Start of GIVEN PASSAGE

Reputation: 11
In another post, there is a great response about how to add simple n-values to a likert plot in the Likert package. The response by @eipi10 is very helpful, but I noticed that it does not seem correct. The dataset has NA values, so the n-values need to differ per question. I got close to implementing this, but I do not understand how the mapping of geom_text works. My n-values get written on top of one another in the plot.
So how do I correct the geo_text so that my text aligns properly. Note, in my code below (full reproduceable example) I used a lowercase variable name "cnt" in my "Count," where as the original answer post used an uppercase. I point this out just so no one gets confused. Thank you.
#from the original question. Setting up the data
options(digits=2)
require(likert)
data(pisaitems)
##### Item 24: Reading Attitudes
items24 <- pisaitems[,substr(names(pisaitems), 1,5) == 'ST24Q']
head(items24); ncol(items24)
names(items24) <- c(
ST24Q01="I read only if I have to.",
ST24Q02="Reading is one of my favorite hobbies.",
ST24Q03="I like talking about books with other people.",
ST24Q04="I find it hard to finish books.",
ST24Q05="I feel happy if I receive a book as a present.",
ST24Q06="For me, reading is a waste of time.",
ST24Q07="I enjoy going to a bookstore or a library.",
ST24Q08="I read only to get information that I need.",
ST24Q09="I cannot sit still and read for more than a few minutes.",
ST24Q10="I like to express my opinions about books I have read.",
ST24Q11="I like to exchange books with my friends.")
str(items24)
l24 <- likert(items24)
## add the countries to the dataset
cnt<-pisaitems$CNT
l24cnt<-cbind(items24, cnt)
View(l24cnt)
#### create counts for each question per country and drop NAs
library(tidyr)
counts<-l24cnt %>%
gather(question, response, "I read only if I have to.":"I like to exchange books with my friends.", factor_key = TRUE) %>%
na.omit() %>% ## added this in to drop NA cols so they are not counted in group_by
group_by(question, cnt) %>%
count()
counts$variable<-NA ### from the original answer by eipe10: "The variable=NA at the end is there because the original data frame that likert.bar.plot generates in creating the plot creates and uses a column called variable. Even though we don't use that column in our subsequent call to geom_text with the new data frame below, ggplot still expects that colunmn to be present in the new data frame."
View(counts)
###############
##### Group by Country
l24g <- likert(items24, grouping=pisaitems$CNT)
# Plots
p = plot(l24g) +
geom_text(data=counts,
aes(label=format(n,big.mark=","), x=cnt, y=145),
size=2.5, colour="grey30", hjust=1) +
scale_y_continuous(limits=c(-100,150)) +
coord_flip(ylim=c(-110,110)) +
theme(plot.margin=unit(c(0.2,2,0.2,0.2),"cm"))
# Turn off clipping
# http://stackoverflow.com/a/9691256/496488
p <- ggplot_gtable(ggplot_build(p))
p$layout$clip <- "off"
grid.draw(p)
Upvotes: 0
Views: 157

End of GIVEN PASSAGE

__LIST OF TASKS__
1. List all the survey statements in the likert plot post that begin with the words "I like", together with their ST24Q codes.
2. Use the likert plot post to answer these questions.
(a) Why do the n-values need to differ per question?
(b) Which package does the code load with "library"?
(c) How many views are shown at the end?

Start of GIVEN INFORMATION

4.14, 47.04], [-5.32, 0.5, 46.12], [-3.49, 3.67, 45.2], [-5.78, 3.57, 44.79], [-7.63, 0.4, 43.81], [-4.86, 5.18, 43.4], [-4.7, 1.57, 42.48], [-2.87, 4.74, 41.56], [-5.17, 4.64, 41.14], [-7.01, 1.47, 40.16], [-5.93, -0.56, 39.75], [-4.09, 2.64, 38.83], [-7.31, 0.95, 37.91], [-4.55, 5.71, 37.5], [-6.39, 2.54, 36.52], [-5.31, 0.51, 36.11], [-3.57, 3.64, 35.12], [-6.7, 2.01, 34.33], [-5.54, 0.0, 33.96], [-5.79, 3.66, 33.1], [-4.83, 1.54, 32.43], [-3.04, 4.69, 31.55], [-6.54, 2.32, 29.92], [-5.32, 0.6, 30.36]], "largest_force_eV_per_A": 0.059}, "notes_on_the_results": {"known_limit": "Our DFT code often warns that a k-mesh, which is shifted off Γ, lacks the crystal's symmetry. For 107 bulk crystals with that warning, the HSE06 gaps were within 0.1 eV of VASP's. Its effect on the slabs is untested. ", "warnings": ["In r²SCAN's narrower gaps the two crystals' bands overlap, so charge that passes between them may make the offsets too small.", "The joined cell has rearranged, moving an atom of Bi in Bi₂O₂Se by 1.3 Å, and another search could end elsewhere.", "The crystals have begun to react or mix, and the values include that. These atoms have lost at least half of their shortest bonds to their own crystal, and are bonded to the other: 1 Bi of Bi₂O₂Se (from O to C)."]}, "run_times": ["structure search with the learned potential PET-MAD and D3 (250 atoms): 877 s on 16 vCPUs (AMD EPYC).", "r²SCAN+rVV10 potentials and edges of a bulk crystal in our DFT code, 2 runs (5 atoms): 4 to 5 s each on 16 vCPUs (AMD EPYC).", "HSE06 band edges of a bulk crystal in our DFT code, 2 runs (5 atoms): 6 s each on 16 vCPUs (AMD EPYC).", "r²SCAN+rVV10 relaxation of a slab in our DFT code, 4 runs (90 to 250 atoms): 132 to 3,721 s each on 16 vCPUs (Intel Xeon).", "r²SCAN+rVV10 single point of a slab in our DFT code (250 atoms): 423 s on 60 vCPUs (Intel Xeon).", "r²SCAN+rVV10 single point of a slab in our DFT code, 2 runs (90 to 160 atoms): 153 to 384 s each on 16 vCPUs (Intel Xeon)."]}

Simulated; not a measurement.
{"formula": "Zn2CoCl6", "space_group": "C2/c", "property": "magnetic ground state among collinear orders", "method": {"name": "r²SCAN+U+rVV10 (U = 2.3 eV on Co)", "program": "dft", "known_error": "On oxides and halides with a U in our tests, it told rightly whether a magnet has a net moment or is an antiferromagnet in 158 of 184, missed measured ordered moments by 0.3 μB on average, and gave an order to 10 of 11 that really have none. Its competing phases and elements may have used any of our builds. Put on one zero, their energies agreed within 0.13 meV per atom in nine of ten, but about one magnetic run in fifty ended in another state."}, "notes": ["The moments are spins alone, and a site's is that within a sphere whose radius is about 0.4 of its atom's shortest bond.", "A label such as Cl1 counts that element's sites, in the structure's order.", "In our tests on five chlorides and bromides, the gap in r²SCAN with a U was up to 1.5 eV too narrow."], "caution": "Some of these results are doubtful; see the notes after them.", "values": {"magnetic_order": "antiferromagnetic", "kind_of_order_is_decided_in_this_method": true, "net_moment_μB_per_formula_unit": 0.0, "site_moments_μB": {"Co": [2.6, -2.6], "Cl1": [0.04, -0.04], "Cl2": [0.04, -0.04]}, "list_of_orders": [{"order": "the ground state's order (spins opposed in all of the Co–Co pairs at 5.38 Å and all at 6.16 Å)", "energy_meV_per_magnetic_atom": -1.0}, {"order": "spins opposed in half of the Co–Co pairs at 5.38 Å and all at 6.16 Å", "energy_meV_per_magnetic_atom": -0.8}, {"order": "spins opposed in none of the Co–Co pairs at 5.38 Å and all at 6.16 Å", "energy_meV_per_magnetic_atom": -0.7}, {"order": "spins opposed in all of the Co–Co pairs at 5.38 Å and half at 6.16 Å", "energy_meV_per_magnetic_atom": -0.7}, {"order": "parallel spins", "energy_meV_per_magnetic_atom": 0}]}, "structure": {"cell": {"a": 12.851, "b": 12.411, "c": 6.042, "beta": 113.61}, "sites": [["Zn", "8f", 0.1992, 0.0846, 0.335], ["Co", "4e", 0, 0.3208, 0.25], ["Cl", "8f", 0.1134, 0.4125, 0.5907], ["Cl", "8f", 0.1195, 0.233, 0.1143], ["Cl", "8f", 0.1397, 0.0764, 0.6393]], "relaxed_in": "r²SCAN+U+rVV10 (U = 2.3 eV on Co)", "starting_structure": "a calculated one from the Alexandria database"}, "ground_state": {"method": "r²SCAN+U+rVV10", "program": "dft", "energy_above_hull_meV_per_atom": 39}, "notes_on_the_results": {"notes": ["By their coarse meshes of k-points, the list's energies can be several meV off.", "The crystal's relaxation moved far from the starting structure.", "Spins are opposed in all of the Co–Co pairs at 5.38 Å and in none at 6.04 Å. The spins form alternating (110) layers, 3.1 to 5.5 Å apart.", "This is the lowest state found from 15 collinear starts. The list's distances and energies, per Co, are from rougher runs with fewer k-points, on the structure relaxed from parallel spins. With the full k-points, and relaxed only where that promised a gain, this state lies 1.0 meV per Co below parallel spins. Relaxing this order promised next to no gain, so its structure is the one to which the parallel start relaxed. The list leaves out further states, from −0.5 up.", "The electrons with a U may settle in several states, and this is the lowest that a search found in this cell."]}}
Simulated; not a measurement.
{"material": "amorphous Ge₃₅Te₆₅", "nominal_atomic_percent": {"Ge": 35.0, "Te": 65.0}, "how_its_cells_were_made": "A learned potential (a NEP) cooled 6 melts of about 100 atoms (starting temperature 1200 K) at 0.7 to 6.3 K/ps, under 0.3 GPa, and another, PET-MAD, annealed them. VASP, in r²SCAN+rVV10 without spin, then relaxed each glass's atoms and volume at 0 K. The melts were cooled under a load, which was chosen to bring six trial glasses near their measured densities. So fast a quench leaves more disorder than a real glass has, and the composition may really crystallise or unmix.", "cell": "Number 4 of 6. One cell's values scatter about the glass's.", "atoms_in_the_cell": {"Ge": 35, "Te": 65}, "structure": {"method": "A learned potential's quench, last relaxed in r²SCAN+rVV10 by our DFT code.", "cubic_cell_side_angstrom": 14.914, "positions_angstrom": {"Ge": [[6.03, 13.68, 5.61], [7.18, 6.66, 10.55], [13.09, 11.25, 1.06], [12.68, 5.87, 10.04], [12.87, 7.6, 13.83], [0.24, 10.47, 12.37], [7.66, 10.77, 9.36], [14.91, 12.58, 6.5], [0.52, 7.95, 1.3], [8.45, 3.17, 9.99], [2.88, 12.77, 12.38], [8.96, 14.59, 8.57], [13.93, 8.8, 6.25], [14.46, 1.87, 0.61], [1.97, 13.28, 8.36], [2.64, 2.71, 14.08], [1.05, 13.65, 14.2], [12.6, 4.14, 12.96], [12.2, 12.15, 13.75], [8.02, 11.65, 0.19], [5.75, 6.54, 14.25], [3.09, 1.31, 2.96], [5.23, 14.07, 9.2], [13.08, 11.28, 3.73], [8.81, 2.94, 3.34], [12.02, 1.52, 7.54], [9.73, 13.94, 12.2], [9.98, 6.14, 1.06], [2.31, 6.47, 3.96], [14.12, 5.08, 6.01], [11.38, 11.39, 7.28], [1.45, 5.11, 7.02], [10.03, 14.44, 1.18], [2.37, 12.7, 3.33], [5.31, 3.21, 12.11]], "Te": [[12.95, 3.07, 9.67], [6.37, 2.39, 4.08], [10.34, 9.48, 9.14], [9.31, 8.14, 6.96], [5.76, 4.69, 1.28], [14.01, 12.79, 11.89], [2.42, 10.57, 10.93], [9.98, 11.27, 12.67], [4.69, 1.14, 14.1], [10.48, 0.97, 3.32], [5.46, 3.47, 9.4], [0.54, 1.43, 13.07], [7.34, 4.97, 12.62], [7.66, 8.26, 3.26], [12.48, 6.61, 7.39], [12.33, 3.34, 0.61], [12.23, 8.72, 1.2], [11.3, 9.61, 5.01], [8.0, 7.88, 0.44], [4.87, 11.51, 8.97], [3.45, 8.26, 5.41], [9.21, 2.1, 7.53], [12.96, 2.89, 5.32], [3.88, 12.14, 5.53], [11.14, 13.65, 9.63], [3.04, 4.25, 5.17], [7.03, 9.0, 11.52], [14.56, 14.74, 8.49], [14.57, 6.5, 3.83], [1.78, 7.7, 7.6], [1.62, 3.21, 1.6], [11.82, 14.74, 14.14], [6.53, 14.58, 3.21], [8.33, 12.79, 6.76], [9.14, 5.64, 9.19], [3.08, 6.81, 1.52], [3.29, 14.28, 1.03], [10.95, 2.44, 11.54], [0.89, 0.23, 4.22], [0.44, 6.2, 10.34], [7.45, 6.05, 4.86], [4.26, 10.5, 2.32], [4.9, 6.15, 9.4], [13.87, 10.72, 8.24], [1.98, 0.84, 7.22], [14.21, 14.48, 1.84], [1.4, 3.81, 9.24], [6.79, 11.55, 2.77], [3.07, 14.75, 10.59], [6.78, 9.27, 7.3], [3.21, 4.74, 12.61], [0.74, 10.65, 0.09], [0.69, 10.65, 4.28], [5.4, 0.8, 7.08], [8.42, 3.77, 0.82], [9.94, 4.79, 4.81], [7.32, 14.73, 10.69], [10.72, 6.14, 13.28], [5.35, 12.15, 13.23], [7.83, 14.41, 14.71], [4.59, 9.84, 14.53], [10.12, 12.0, 2.0], [13.15, 8.95, 11.61], [0.22, 6.38, 14.13], [12.61, 13.38, 5.27]]}}, "density": {"method": "The volume that VASP's r²SCAN+rVV10 gave after the learned potential's quench.", "known_error": "It was about 4% under the measured density in 32 chalcogenide glasses and films.", "g_per_cm3": 5.42}, "thermal_conductivity": {"method": "Calculated by the harmonic theory of Allen and Feldman, in r²SCAN+rVV10 without spin, by our plane-wave PAW DFT code. That relaxed the cell's atoms again at its volume, to 0.003 eV/Å, and found its force constants by perturbation theory, at 300 eV and Γ. They were interpolated to 4×4×4 wavevectors. The long-ranged forces of the Born charges are left out in this cell, where the filled and empty levels at that k-point, which may be a defect's, lie within 0.5 eV, and the levels there are smeared by 0.05 eV. A mode's diffusivity sums its couplings to the others by the heat flux, and we gave that sum's delta function a Gaussian's standard deviation of 0.29 meV, which is four spacings of the lower half of the modes. The modes have Bose–Einstein statistics, and the structure is frozen at every temperature. Anharmonicity, the long free paths of sound waves, any electrons' heat and a film's interfaces are left out.", "known_error": "It usually reads low, and it failed its check on changes. For about 35 chalcogenide glasses and films at room temperature, it gave a median of about 0.75 of the measured value, and 0.6 to 1.15 for eight in ten. Most bulk selenides read about 0.7, as did Ge₂Sb₂Te₅, the best-measured film, while one laboratory's films and two Te-rich glasses mostly read high. It followed the changes among bulk Ge–Ga–Se glasses, but among like tellurides it did worse than assuming none. Other temperatures are unchecked, and many such glasses soften or crystallise below 600 K.", "cautions": ["Some of these results are doubtful; see the notes after them."], "at_300_k_w_per_m_k": 0.135, "along_x_y_and_z_at_300_k_w_per_m_k": [0.141, 0.132, 0.131], "by_temperature_w_per_m_k": {"100 K": 0.127, "150 K": 0.131, "200 K": 0.133, "250 K": 0.134, "300 K": 0.135, "400 K": 0.135, "500 K": 0.135, "600 K": 0.135}, "notes_on_the_results": {"cautions": ["In this cell, some interpolated modes away from Γ are imaginary, and are left out."]}}, "notes_on_the_results": {"remarks": ["2 of the 6 melts showed Bragg peaks at first, and ended amorphous only when cooled again, faster."]}, "run_times": ["r²SCAN+rVV10 relaxation, perturbation theory and Allen–Feldman sums in our DFT code (100 atoms): 2,730 s on 16 vCPUs (AMD EPYC)."]}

End of GIVEN INFORMATION

__RESULTS FOR THE EXERCISE__
1.
- ST24Q03: "I like talking about books with other people."
- ST24Q10: "I like to express my opinions about books I have read."
- ST24Q11: "I like to exchange books with my friends."

2.
(a) The n-values need to differ per question because the dataset has NA values.
(b) The code loads tidyr with "library".
(c) The number of views shown is 157.